The Metropolitan Police Service is to overhaul its internal grievance processes for all staff complaining of discrimination, bullying,or victimisation, following recommendations made in an independent report by Professor Roy Lewis working with the Advisory, Conciliation, and Arbitration Service (ACAS).
New procedures will be implemented and additional resources, expertise, and training devoted to investigating and resolving these kinds of complaints more effectively.
The move follows an independent review commissioned by the Met of its Fairness at Work (FAW) (staff grievance) policy prompted by the Employment Tribunal case brought by former PC Carol Howard. The Tribunal recommended an independent review after the case highlighted deficiencies in the way her complaints were handled.
Professor Lewis' report recommends a number of areas of improvement particularly how we deal with allegations of discrimination, bullying or harassment which are raised through the FAW process rather than through more formal misconduct processes.
The report also recognises progress already made since the Carol Howard case but highlights results from a survey conducted with more than 11,000 officers and staff which showed a lack of confidence in the current system, particularly when dealing with allegations of discrimination or bullying and harassment.
Assistant Commissioner Martin Hewitt, who leads on professionalism for the Met, said: "It became clear during the Carol Howard case that our internal processes had failed and needed to be improved in a number of key areas.
"The report recognises that we responded straight away by improving our oversight and management of these cases but Professor Lewis and ACAS's work gives us a clear framework from which we will build a better system from the bottom up - one that everyone can have confidence in and has fairness built in.

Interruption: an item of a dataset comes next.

Simulation summary

Ru-substituting Al at the [001] symmetric tilt Σ5 (310) grain boundary in CsCl-type RuAl, replacing Ru at a distance of 3.2 Å from the grain-boundary plane, 0.84 nm² per antisite atom by r2SCAN meta-GGA (remark: not checked against measurements) -> solute segregation energy, referenced to a substitutional site in bulk RuAl (negative values favour segregation) 0.37 eV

"We need to recognise that only a very small proportion of our staff and officers feel the need to make complaints about treatment linked to discrimination, bullying or harassment - only 61 colleagues out of a workforce of nearly 50,000 in 2014/15.

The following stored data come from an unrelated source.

Crystal & Space group & System & lab value & Functional & Result \\
\hline
Ti2Al3Pt3 & R-3m, rhombohedral & 1/1 SL & - & r2SCAN+SOC & mean atomic volume 15.1 Å³ per atom \\
La2Ir2AlGa2 & Cm, monoclinic & - & - & HSE06 & calculated band-gap energy 0.00 eV \\
FrKAg2Te2 & P-3m1 & - & - & HSE06 & enthalpy of formation -0.76 eV atom⁻¹ \\
LaScZr2P4 & P2/m, monoclinic & 1/1 SL & - & HSE06 & DOS within ~0.4 eV of EF 0.311 states/eV per atom \\
ordered Mg0.5Zn0.5S0.25Se0.75 & Fmm2, orthorhombic & 3/3 SL & - & HSE06 & mean atomic volume 23.7 Å³ per atom \\
V6PdPt & Pm-3, cubic & 1/1 SL & - & PBEsol & mean atomic volume 13.4 Å³ per atom \\
BaEuZn4Si3Ge & Cm & 2 + 2 superlattice & - & HSE06 & DOS within ~0.4 eV of EF 0.153 states/eV per atom; spin polarization near the Fermi level 9.79 %; maximum site-projected spin moment 6.973 Bohr magnetons \\
Fe3AlSiGe & P4/mmm, tetragonal & 1/1 SL & - & PET-OMat-S (machine-learned potential) & arithmetic mean of the Voigt and Reuss shear moduli 101.2 GPa; isotropic Young's modulus in the Voigt–Reuss–Hill (VRH) scheme 259.0 GPa; C11 338.5 GPa; C12 130.8 GPa; C13 121.6 GPa; C33 338.8 GPa \\
Fe3Ge & Pm-3n, cubic & - & Fe3Ge (P63/mmc): volume 12.21 Å³/atom (diffraction) & LDA & mean atomic volume 11.1 Å³ per atom \\
chalcopyrite ZnSnAs2 & I-42d, tetragonal & - & formation enthalpy -58.6 kJ/mol & r2SCAN & enthalpy of formation -0.27 eV atom⁻¹ \\
ordered Hf0.5Zr0.5NiGe2 & P4mm, tetragonal & - & - & r2SCAN & cell parameter a 3.795 Å; lattice constant c 8.872 Å; calculated density 8.805 g/cc; average nearest-neighbor distance 2.557 Å; avg. distance from Ge to its 4 NNs 2.525 Å \\
HfZrTiAlN & Pmma, orthorhombic & 2/2 SL & - & PBEsol & mean atomic volume 15.7 Å³ per atom \\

"Nevertheless there is complete commitment from the Met's management board to do this properly and devote the necessary resources to it. Over the coming months we will address the recommendations in full and then continue to consult and improve.
"We are especially concerned by the number of people who told us that they fear being victimised if they raise a complaint, regardless of whether that fear is justified. That has never been acceptable but we will be making it very clear to our staff that victimisation will never be tolerated, will be investigated, and will have serious repercussions if it occurs."

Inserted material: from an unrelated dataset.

Within DD-PBE0 on HSE06 geometries, a N(O)-C(Al) pair in α-Al₂O₃ (space group R-3c) (charge +1, spin 1/2, about C1 symmetry, nucleus: Al with 5 O at 1.84 to 1.97 Å and 1 N at 2.05 Å, 2.05 Å from the atom with the most spin) (remark: this charge is never the stable one; the isotropic part lacks core polarization) is found to have a ²⁷Al isotropic hyperfine coupling constant of -13.7 MHz and a b(²⁷Al) = (A∥ − A_iso)/2 of 1.35 MHz.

Professor Lewis has also shone a light on the way that the effective management of staff grievance policies, under Employment Law, conflicts with the statutory framework for dealing with misconduct under Police Regulations when responding to discrimination complaints. What this means is that staff concerns can be forced too quickly into a misconduct process that is not always well-suited to reaching a satisfactory resolution for workforce disputes. We intend to press the Home Office to make changes so that our grievance procedure can work more effectively.
Other actions which will be taken include:
o Creating specialist teams of highly trained individuals to investigate all complaints of discrimination and victimisation. This will include the use of external experts.
o A toughened response and clearer warnings to staff that any form of victimisation towards anyone raising a grievance or reporting misconduct could result in disciplinary action.
o The establishment of a telephone advice line for officers and staff who wish to raise grievances.
o Greater responsibilities, and training and support, for local managers to deal with complaints relating to discrimination or bullying and harassment.
o A new framework for managing workplace disputes or grievances.
Professor Lewis, who reviewed the operation of the Met's grievance procedure in conjunction with ACAS, said: "A grievance process that is fit for purpose is an important aspect of working life in which the Met and its workforce must have full confidence. This is especially the case where grievances involve allegations of discrimination, bullying and harassment. Our report does not pull any punches. Its aim is to provide a frank and constructive analysis in order to enable the Met, in consultation with its officers and staff, to address and remedy the many issues arising in the aftermath of the Carol Howard case. The review is encouraged by the fact that, in carrying out this review, it has received unstinting cooperation from the Met."
Over the next 28 days the Met will undertake a formal consultation process with internal and external stakeholders to seek views on the action plan. Over the next six months the Met will implement these changes. Professor Lewis has been invited to oversee the plan.
The Met will also continue consultation with Staff Associations and Unions regarding the changes to ensure it is doing all it can to improve the system and address the concerns raised in the report and any and all concerns in the future.
Key findings of the survey:
- 69% of those surveyed who made an FAW complaint felt it was not handled fairly.
- 53% of those surveyed who made a FAW were very dissatisfied with the way the FAW procedure has worked.
- 50% of all surveyed who made a FAW were very dissatisfied with the outcome of their case.
- 56% of those surveyed who made a FAW using said they were subject to some form of victimisation.
- 34 % of all surveyed would like someone outside of the MPS to review any further grievance procedures.
- 78% of all surveyed said they would have informal conversations with their manager to begin with.
- 6% of all surveyed reported that they had been the subject of a formal complaint raised by somebody else using the FAW procedure.
- 41% of those who were the subject of a complaint agreed that the complaint against them had been handled fairly.